There isn't an offensive position group that played up to expectations during the 2011 season. Injuries and lack of execution produced a miserable season for the Florida offense. There are areas of improvement needed all over the field and at every position. With a team that should be led by its defense, Florida needs its offense to improve in a few areas during the 2012 season.

1. Offensive Line Improvement- This might be a controversial top priority for the offense in 2012, but if this group plays better than it did in 2011, it should help every area of the Florida offense play better this fall. The starting quarterback will have more time to throw, the running backs will have more room to run and the pass catchers will have more time to get open.

Improved offensive line play is the key to the Florida offense this fall. The good news for the Gators is that all of the reports have been positive. Head coach Will Muschamp said at SEC Media Days that first-year offensive line coach Tim Davis has brought a "much-needed energy" to the position.

The Gators return experience on the line. Chaz Green, Xavier Nixon and Matt Patchan all return at offensive tackles, while right guard Jon Halapio and center Jonotthan Harrison are also back. The left guard spot could be open but sixth-year left guard James Wilson could get the nod.

2. Quarterback Starter Wins the Battle- It seems obvious that quarterback play is important for Florida, but Muschamp has hinted at the possibility of the Gators playing two quarterbacks during the 2012 season if neither of Jacoby Brissett of Jeff Driskel steps up and wins the job. That can't happen for this offense to be as good as it has the potential to be.

Every media member, Florida fan or college football fan has its own opinion about who should get the nod. The answer is simple. It has to be either of them. A two-quarterback system might be a way to keep both players happy, but it's not the way to get maximum production from the offense.

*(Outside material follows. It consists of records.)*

1. cubic SSe7Zn8 (F-43m), S_i: ML-hybrid DFT (HSE06) (remark: further charges may be stable) (0/+) defect level above the top of the valence band 0.3 eV
2. Ga8SbAs7 (Pmm2), O on Sb's site: ML-DD-RSH-CAM (remark: further charges may be stable) (0/+) defect level above the top of the valence band 0.7 eV
3. NaSrBiS3 (Pnma), Sr on Bi's site: ML-r2SCAN with HSE06 band edges (remark: further charges may be stable) (0/+) defect level above the top of the valence band 0.3 eV
4. tetragonal Ag2BGaSe4 (I-4), Se_B: ML-hybrid DFT (HSE06) (remark: further charges may be stable) (0/+) defect level above the top of the valence band 0.5 eV
5. MnMg2GaSe4 (I-42m), Ga on Mg's site: ML-hybrid DFT (HSE06) (remark: further charges may be stable) (0/+) defect level above the top of the valence band 1.3 eV
6. orthorhombic BaO7Si2Zn2 (Cmcm), Nd_Zn: ML-hybrid DFT (HSE06) (remark: further charges may be stable; 4f levels left out) (0/+) defect level above the top of the valence band 5.0 eV
7. tetragonal BaFeS5Sm2 (I4/mcm), Tm_Sm: ML-r2SCAN with HSE06 band edges (remark: further charges may be stable; 4f levels left out) (0/+) defect level above the top of the valence band 0.2 eV
8. trigonal O11P3RbW (P-3), H_i: ML-hybrid DFT (HSE06) (remark: further charges may be stable) (0/+) defect level above the top of the valence band 3.0 eV
9. orthorhombic H12InKS6Sn (Fdd2), Ba_K: ML-r2SCAN with HSE06 band edges (remark: further charges may be stable) (0/+) defect level above the top of the valence band 3.4 eV
10. trigonal K3O6Sb2Sc (P-3m1), Cl_O: ML-hybrid DFT (HSE06) (remark: further charges may be stable) (0/+) defect level above the top of the valence band 2.5 eV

A clear front-runner has to come out of fall camp. Brissett or Driskel has to emerge by the end of two-a-days as the trusted starter. If not, the Florida offense could look like it did last year—indecisive and without a leader under center.

3. Playmakers Emerge Wide Receiver- The starting quarterback is going to need someone—anyone—to throw to this fall. No one emerged last season and the Florida passing offense didn't cause fear in any opponents. That has to change for the Florida offense to put up better numbers this season.

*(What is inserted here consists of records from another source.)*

# Predictions of a model fitted to DFT for real and hypothetical materials (not first-principles results)

With ML-HSE06, we obtain for Hg$_3$MoO$_2$F$_6$ [C2/m] an estimated band gap with spin-orbit coupling of 2.40 eV. Calculations on TiNbTe$_4$ [C2/m] with ML-r2SCAN+rVV10 yield a least unscreened plasma energy over polarisations of 1.63 eV. With ML-r2SCAN+rVV10 shifted to the HSE06 gap, we obtain for SrBeI$_4$ [R3m] a Abbe number of 25.2. Calculations on LaNi$_6$Si$_4$ [P$\bar{6}$m2] with ML-r2SCAN yield an interband ε2 (5 eV) of 9.8. Calculations on SrBaGaSn [Amm2] with ML-r2SCAN yield a Poisson ratio of 0.217. Calculations on a Cmcm Hf$_3$AlN(021)/Pm$\bar{3}$m Fe$_4$N(100) junction with ML-r2SCAN+rVV10 yield a contact potential of 0.01 eV. With ML-r2SCAN, we obtain for Bi$_2$NiPtO$_6$ [P2$_1$/c] a largest atomic moment of 1.63 μB. With ML-r2SCAN, we obtain for Ba$_2$MgNbO$_6$ [Fm$\bar{3}$m] an interband ε2 (5 eV) of 1.30.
ML-r2SCAN+rVV10 gives C8H8F2O6 (space group P2_1/c, No. 14) a hole effective mass of 8.3 m0.
ML-r2SCAN+rVV10 predicts that C7H5BrClNO2 (space group P2_1, No. 4) has a hole effective mass of 6.7 m0.
ML-r2SCAN meta-GGA predicts that Ac(BH4)3 (space group Fm-3c, No. 226) has a hole effective mass of 1.67 m0.
ML-r2SCAN+rVV10 gives Cs2CaSnCl6 (space group P4, No. 75) a hole effective mass of 0.91 m0.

The potential is there. The consistency has been. Andre Debose has the elite speed to be a go-to receiver if his routes improve. Quinton Dunbar has the size but hasn't shown the downfield ability in games that his teammates rave about from practices. Frankie Hammond is solid but doesn't have the potential to be a dominant receiver.

Solomon Patton has the bursts of speed to contribute in a big way if given the chance. Freshman Latroy Pittman opened eyes in spring enough to make most agree he will play a factor this fall.

There are pieces, but the overall numbers and depth aren't where they need to be, as the Gators head into the fall with seven scholarship wide receivers. However, it only takes a few to emerge for the offense to improve.

4. Gillislee Stays Healthy- This is the chance Mike Gillislee has wanted since he committed to Florida. His talent has shown the senior is capable of producing in a big way at running back and could be Florida's first 1,000-yard running back since Ciatrick Fason in 2004.

In his first three years at Florida, Gillislee averages 6.3 yards per rush. He totaled 920 rushing yards in his first three years behind Chris Rainey and Jeff Demps as the two running backs that got most of the touches. The senior also mentioned at SEC Media Days that Brent Pease's offense could be a better fit for him since his understanding is that the running backs are more involved in the passing game.

The issue for Gillislee hasn't been production or even an opportunity as much as his injury history. He was slated to get more touches during the 2011 season. Will Muschamp was vocal about making that happen before the game at Auburn last season, but an ankle injury ended that chance before he could get involved. It isn't the big injuries that have plagued Gillislee from touching the ball more. It's the smaller, nagging injuries that can keep him off the field. Florida doesn't have the depth for that to happen this season.